> _Exercise requirements_:
Write out all of the data again, exactly as it reads.
--*--
With r2SCAN+rVV10, we obtain for BiInTe (C2/m, No. 12) a V/N of 35.4 Å3/atom.

Calculations on FeRh2Cd (P4/mmm, No. 123) with r²SCAN yield a V/N of 14.8 Å3/atom.

Calculations on NiGa7Mo8O32 (Fmm2, No. 42) with r2SCAN+U yield a V/N of 10.6 Å3/atom.

With r²SCAN, we obtain for Rb16SrHg7F32 (P4/mmm) a V/N of 20.8 Å3/atom.

Calculations on CsGa7 (R-3m, No. 166) with r²SCAN yield a V/N of 23.0 Å3/atom. As measured, CsGa7 (R-3m) has a volume of 22.97 Å³/atom (diffraction).

With r²SCAN, we obtain for SnGe2O6 (Ibam, No. 72) a V/N of 16.6 Å3/atom.

Calculations on SnTa3S6 (P63/mcm) with r²SCAN yield a V/N of 21.2 Å3/atom.

With r²SCAN, we obtain for Zn2HfO4 (P4_122, No. 91) a V/N of 11.7 Å3/atom.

Calculated properties

RPBE predicts that the coincidence interface of Al3Sc(111) with Ta-terminated WC-type TaN(0001) (domain-matched at 1:4 surface unit cells, 0° twist, TaN carrying strains of -1.6% and -1.6%) (remark: not checked against measurements; an idealized interface; its electronic or magnetic state is unsure) has a work of cleaving inside the Al₃Sc, leaving its interfacial layer attached of 2.33 J m⁻².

Simulation summary

Compound  Space group  System  Method  Remark  Result  experiment
monoclinic Sc6ZrTiO2  Cm  -  PBEsol  -  volume 17.9 Å³/atom  -
MgNi2O4  I41/a  spins alternating (001) planes  PBEsol  -  lattice constant a 5.853 Å; lattice constant c 8.043 Å; density 4.957 g/cm³; mean distance to the nearest neighbour 1.882 Å  -
tetragonal Mn2GeSe4  I-42m  -  DD-r²SCANH  -  calculated band gap 1.86 eV  -
Y2Bi4O9  C2/m  -  HSE12s  -  calculated band gap 1.97 eV  -
monoclinic KCN (potassium cyanide)  Cc  at 0.5 GPa  r2SCAN  -  onset of strong absorption (10 per μm) 6.754 eV; reflectance at 589 nm 4.389 %; refractive index at 589 nm 1.530; extinction coefficient at 589 nm 0.000; refractive index at 193 nm 1.916; extinction coefficient at 193 nm 0.068  KCN (cubic, Fm-3m) at ambient pressure: refractive index 1.41 (at 589 nm)
VPtGa  Cmcm  -3% uniaxial strain along [010]  HSE06  -  calculated band gap 0.00 eV  -
K4Ca4AsP3  I4mm  -  HSE06  -  calculated band gap 2.29 eV  -
monoclinic HfNi3Si4  Pm  -  HSE06  doubtful: it includes the strain energy of another functional's geometry  formation energy -0.44 eV/atom  -
La2NSF  C2/m  -  r2SCAN  -  calculated smallest direct gap 2.657 eV  -
Ti2SbBi  R-3m  -  PBEsol  -  volume 22.0 Å³/atom  -
rhombohedral BiPTe3  R3m  -  rVV10  -  formation energy 0.02 eV/atom  -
--*--
> _Solved exercise_:
With r2SCAN+rVV10, we obtain for BiInTe (C2/m, No. 12) a V/N of 35.4 Å3/atom.

Calculations on FeRh2Cd (P4/mmm, No. 123) with r²SCAN yield a V/N of 14.8 Å3/atom.

Calculations on NiGa7Mo8O32 (Fmm2, No. 42) with r2SCAN+U yield a V/N of 10.6 Å3/atom.

With r²SCAN, we obtain for Rb16SrHg7F32 (P4/mmm) a V/N of 20.8 Å3/atom.

Calculations on CsGa7 (R-3m, No. 166) with r²SCAN yield a V/N of 23.0 Å3/atom. As measured, CsGa7 (R-3m) has a volume of 22.97 Å³/atom (diffraction).

With r²SCAN, we obtain for SnGe2O6 (Ibam, No. 72) a V/N of 16.6 Å3/atom.

Calculations on SnTa3S6 (P63/mcm) with r²SCAN yield a V/N of 21.2 Å3/atom.

With r²SCAN, we obtain for Zn2HfO4 (P4_122, No. 91) a V/N of 11.7 Å3/atom.

Calculated properties

RPBE predicts that the coincidence interface of Al3Sc(111) with Ta-terminated WC-type TaN(0001) (domain-matched at 1:4 surface unit cells, 0° twist, TaN carrying strains of -1.6% and -1.6%) (remark: not checked against measurements; an idealized interface; its electronic or magnetic state is unsure) has a work of cleaving inside the Al₃Sc, leaving its interfacial layer attached of 2.33 J m⁻².

Simulation summary

Compound  Space group  System  Method  Remark  Result  experiment
monoclinic Sc6ZrTiO2  Cm  -  PBEsol  -  volume 17.9 Å³/atom  -
MgNi2O4  I41/a  spins alternating (001) planes  PBEsol  -  lattice constant a 5.853 Å; lattice constant c 8.043 Å; density 4.957 g/cm³; mean distance to the nearest neighbour 1.882 Å  -
tetragonal Mn2GeSe4  I-42m  -  DD-r²SCANH  -  calculated band gap 1.86 eV  -
Y2Bi4O9  C2/m  -  HSE12s  -  calculated band gap 1.97 eV  -
monoclinic KCN (potassium cyanide)  Cc  at 0.5 GPa  r2SCAN  -  onset of strong absorption (10 per μm) 6.754 eV; reflectance at 589 nm 4.389 %; refractive index at 589 nm 1.530; extinction coefficient at 589 nm 0.000; refractive index at 193 nm 1.916; extinction coefficient at 193 nm 0.068  KCN (cubic, Fm-3m) at ambient pressure: refractive index 1.41 (at 589 nm)
VPtGa  Cmcm  -3% uniaxial strain along [010]  HSE06  -  calculated band gap 0.00 eV  -
K4Ca4AsP3  I4mm  -  HSE06  -  calculated band gap 2.29 eV  -
monoclinic HfNi3Si4  Pm  -  HSE06  doubtful: it includes the strain energy of another functional's geometry  formation energy -0.44 eV/atom  -
La2NSF  C2/m  -  r2SCAN  -  calculated smallest direct gap 2.657 eV  -
Ti2SbBi  R-3m  -  PBEsol  -  volume 22.0 Å³/atom  -
rhombohedral BiPTe3  R3m  -  rVV10  -  formation energy 0.02 eV/atom  -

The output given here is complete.